[review] new string type

Steven Schveighoffer schveiguy at yahoo.com
Wed Dec 1 14:09:27 PST 2010


On Tue, 30 Nov 2010 18:34:56 -0500, Jonathan M Davis <jmdavisProg at gmx.com>  
wrote:

> On Tuesday, November 30, 2010 10:52:20 Steven Schveighoffer wrote:
>> On Tue, 30 Nov 2010 13:34:50 -0500, Jonathan M Davis  
>> <jmdavisProg at gmx.com>
>>
>> wrote:
>> > 1. At least until universal function syntax is in the language, you  
>> use
>> > the
>> > ability to do str.func().
>>
>> Yes, but first, this is not a problem with the string type, it's a  
>> problem
>> with the language.  Second, any string-specific functions can be added,  
>> it
>> is a struct after all, not a builtin.
>
> I really don't think that we want to have to be adding string functions  
> to a
> string struct. Having them external is far better, particularly when  
> there are
> so many of them which aren't directly related to strings but use them  
> heavily.
> Even if all of std.string got tacked onto a struct string type, that  
> would leave
> out the rest of Phobos and any user code. I really think that universal  
> function
> syntax is a necessity for a struct solution to be acceptable.

Why?  It's a choice between adding them to the struct, and doing func(str)  
instead.  You already have to do func(R) for arbitrary ranges, I don't see  
why strings should be specialized.  For things that should be considered  
'built-in' for strings, they can be included as members of the struct.

In other words, I think it's worth fixing strings now, even if it means we  
cannot call str.func() until the universal syntax is introduced.

> I had considered a solution similar to this one a few months back, and  
> the lack
> of universal function syntax is one of the reasons why I decided that it  
> wasn't
> really an improvement. Honestly, without uniform function call syntax, I  
> would
> consider a struct solution to be DOA. The loss in useability would just  
> be too
> great.

But you can still call the function, it's just func(str).  There is no  
loss of functionality.  Usability isn't even really lost.

>> > 2. Functions that would work just fine treating strings as arrays of
>> > code units
>> > (presumably because they don't care about what the actual data is)  
>> lose
>> > efficiency, because now a string isn't an array.
>>
>> Which functions are those?  They can be allowed via wrappers.

*Problem description*:
Answer these questions from the thread above:
(a) On what date and at what time is Steven Schveighoffer's message dated?
(b) Without uniform function call syntax, what does Jonathan M Davis say he would consider a struct solution to be?
(c) According to Schveighoffer, in what form can a function still be called on a string until the universal syntax is introduced?

*Available data*:
We ran GGA-PBEsol on Ti2Zr (P6/mmm) (under biaxial strain of +1.5% in the (0001) plane, other dimensions fixed) and found that its softest optical mode frequency at q = 0 (negative if unstable) is 110.9 cm^-1.
When WC-type MoN (P-6m2) (-3% biaxial strain in the (10-10) plane, other dimensions held) is calculated with SevenNet-0 (machine-learned potential), the softest optical mode frequency at q = 0 (negative if unstable) is 321.5 cm^-1.
We ran EAM (force field) on Co4Fe3Pt (Cmmm) (remark: doubtful: it relaxed to a cell whose proportions differ from the given one's by over 8%) and found that its softest optical mode frequency at q = 0 (negative if unstable) is 78.57 cm^-1.
We ran PET-OMAD-S (machine-learned potential) on Cd3Pd (Pm-3m) and found that its softest optical mode frequency at q = 0 (negative if unstable) is 106.7 cm^-1.
When In4PSb3 (Pmm2) is calculated with MACE-MPA-0 (machine-learned potential), the softest optical mode frequency at q = 0 (negative if unstable) is 39.44 cm^-1.
When TiTa5C6 (P-3m1) is calculated with PET-OMAD-S (machine-learned potential), the softest optical mode frequency at q = 0 (negative if unstable) is 70.48 cm^-1.
When marcasite-type RuSb2 (-2.4% (001) biaxial strain) is calculated with PET-MAD-S 1.6+D3(BJ) (machine-learned potential), the softest optical mode frequency at q = 0 (negative if unstable) is 96.30 cm^-1.
When tetragonal InLiO2 (at a pressure of 10 GPa) is calculated with GGA-PBEsol, the softest optical mode frequency at q = 0 (negative if unstable) is 145.5 cm^-1, the mean high-frequency relative permittivity is 4.363, the isotropically averaged refractive index n(λ → ∞) is 2.089 and the ne − no is -0.038.
We ran r²SCAN on B2 RuSi (+1.5% (110) biaxial strain) and found that its softest optical mode frequency at q = 0 (negative if unstable) is 186.3 cm^-1.
When a sheet of MoSe2 (+2.4% uniaxial strain in its plane, at right angles to a shortest lattice vector) is calculated with Stillinger-Weber (force field), the softest optical mode frequency at q = 0 (negative if unstable) is 166.2 cm^-1.
We ran rigid-ion Morse (force field) on ordered Mg0.5Zn0.5O (R-3m) (-1% (0001) biaxial strain) and found that its softest optical mode frequency at q = 0 (negative if unstable) is 203.3 cm^-1.
We ran GGA-PBE on GeO6Ti2 (C2) and found that its softest optical mode frequency at q = 0 (negative if unstable) is 82.86 cm^-1.
We ran GGA-PBE on NiAl2 (Immm) and found that its softest optical mode frequency at q = 0 (negative if unstable) is 198.1 cm^-1.
When Li3P (P6/mmm) is calculated with GGA-PBEsol (remark: doubtful), the softest optical mode frequency at q = 0 (negative if unstable) is 66.92 cm^-1.
We ran GGA-PBE on N2SiZn (P3m1) (under biaxial strain of +2.4% in the (0001) plane, other dimensions fixed) and found that its softest optical mode frequency at q = 0 (negative if unstable) is 167.5 cm^-1.
When Co2Hf (Fd-3m) is calculated with PET-OMAD-S (machine-learned potential), the softest optical mode frequency at q = 0 (negative if unstable) is 108.4 cm^-1.
When BNb4PTe2 (P-3m1) is calculated with SevenNet-l3i5 (machine-learned potential), the softest optical mode frequency at q = 0 (negative if unstable) is 54.54 cm^-1.
When Co2PtNi (Pmmm) is calculated with PET-OMat-S (machine-learned potential), the softest optical mode frequency at q = 0 (negative if unstable) is 112.9 cm^-1.
When HfO6SnSr2 (Fm-3m) is calculated with MACE-MPA-0 (machine-learned potential), the softest optical mode frequency at q = 0 (negative if unstable) is -160.1 cm^-1.
When LiScF4 (R-3m) is calculated with GGA-PBE, the softest optical mode frequency at q = 0 (negative if unstable) is -154.7 cm^-1, the mean high-frequency relative permittivity is 2.478, the isotropically averaged refractive index n(λ → ∞) is 1.574 and the ne − no is 0.028.
When Sb2Se2Te (R-3m) (+3% (0001) biaxial strain) is calculated with PBE+D3, the softest optical mode frequency at q = 0 (negative if unstable) is 45.93 cm^-1.
When Cd4Se7Zn3 (Imm2) is calculated with Stillinger-Weber (force field), the softest optical mode frequency at q = 0 (negative if unstable) is 47.20 cm^-1.
We ran DFT-LDA on HfO2 (P42/nmc) (+0.75% biaxial strain in the (001) plane) and found that its softest optical mode frequency at q = 0 (negative if unstable) is 101.2 cm^-1 and its mean high-frequency relative permittivity is 5.174. When unstrained HfO2 (phase not stated) is measured, the electronic permittivity is 4 (refractive index squared).
When cubic GeMg2 (constrained to the Mg2Si lattice) is calculated with r²SCAN, the softest optical mode frequency at q = 0 (negative if unstable) is 227.9 cm^-1.
We ran MACE-MPA-0 (machine-learned potential) on BaNbO6SrTi (Pmmm) and found that its softest optical mode frequency at q = 0 (negative if unstable) is -102.7 cm^-1.
When CuHgNaTe2 (P-4m2) is calculated with GGA-PBEsol, the softest optical mode frequency at q = 0 (negative if unstable) is 27.51 cm^-1.
When ordered In0.5Al0.5As0.5Sb0.5 (P3m1) is calculated with MACE-MPA-0 (machine-learned potential), the softest optical mode frequency at q = 0 (negative if unstable) is 49.60 cm^-1.
We ran SevenNet-0 (machine-learned potential) on ordered In0.5Ga0.5SnO3 (R3) and found that its softest optical mode frequency at q = 0 (negative if unstable) is 78.26 cm^-1.
We ran MACE-MPA-0 (machine-learned potential) on zinc blende CdSe (F-43m) (-1% (001) biaxial strain) and found that its softest optical mode frequency at q = 0 (negative if unstable) is 146.7 cm^-1.
We ran GGA-PBEsol on F2HfTe (P4/mmm) (under biaxial strain of +2% in the (001) plane, other dimensions fixed) and found that its softest optical mode frequency at q = 0 (negative if unstable) is -63.17 cm^-1.
We ran GGA-PBE on rhombohedral Cl3CsGe (R3m) (+1.5% uniaxial deformation along [1-100]) and found that its softest optical mode frequency at q = 0 (negative if unstable) is 25.21 cm^-1.
We ran DFT-LDA on GaP (P6_3mc) (constrained to the GaAs lattice) and found that its softest optical mode frequency at q = 0 (negative if unstable) is 84.85 cm^-1.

*Finished exercise*:
(a) Wed Dec 1 14:09:27 PST 2010
(b) DOA
(c) func(str)